One might look at the business influences that turned the Hawke promise of Treaty around. In a sustainable energy future Australia has many of the mineral resources in the north of the country. There is also great potential in the developing food production industry across the top end. Combine these with a rapid appropriation of land bases by military Australian and American and you may consider why a dismissible advisory body is highly regarded option. You wouldn’t want custodians having any real say in their land would you….


Whatever the result from the 14th, it will take concerted action to bring about change and in particular CTG. One would expect all those campaigners out there who have been so silent on social media until their vested interests became active to now turn that fervour into action.

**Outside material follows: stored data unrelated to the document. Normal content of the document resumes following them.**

Crystal & Symmetry & Method & Remark & Predicted band gap [eV] \\
\hline
Sn2TeS6 & P-31m & ML-hybrid DFT (HSE06) & - & 1.4 \\
Rb$_{2}$Sc$_{2}$Si$_{6}$C$_{2}$O$_{13}$ & P$\bar{1}$, #2 & ML-GW (G₀W₀@r2SCAN) & - & 6.6 \\
MnGeBr4 & C2/m & ML-hybrid DFT (HSE06) & - & 3.3 \\
Ba$_{2}$Nb$_{2}$O$_{5}$ & Cmmm, #65 & ML-hybrid DFT (HSE06) & - & 0.0 \\
MgAl2V2S8 & Imm2 & ML-hybrid DFT (HSE06) & - & 1.3 \\
Dy$_{2}$GdO$_{4}$ & P$\bar{3}$m1, #164 & ML-hybrid DFT (HSE06) & 4f levels left out & 1.1 \\
LiTiSb$_{2}$O$_{7}$ & P2$_{1}$, #4 & ML-hybrid DFT (HSE06) & - & 1.7 \\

Hold the government and the Executive to their responsibilities.


The Executive produce the annual reports of the CTG and are acutely aware of the problems and need to be held to account as does the relevant minister. Outcomes may be quicker with Go Fund me campaigns raising funds to sue the responsible bodies for Deaths in Custody etc. Similar to the cases brought by youth over climate change affecting their futures. Seems to work better than good will or advice.


There are some people on FB who are very involved in this political campaign with differing views to me but have not been attacking community people or myself with spurious accusations. They have stated their point of view in comments or on their own page without rancour or slavishly posting the ‘scripts’ without any real knowledge. I thank them for their civility. There are others who have overloaded people with vitriol, from both sides of the debate, or just piled on to crush people and they will soon be leaving my friends list. Again, thank you to the civil as we will have further work to do in this country.


Terry Mason is from the land of the Awabakal language group and has worked advising on and delivering curriculum at Deakin University and lecturing/coordinating in the Badanami Centre, Western Sydney University.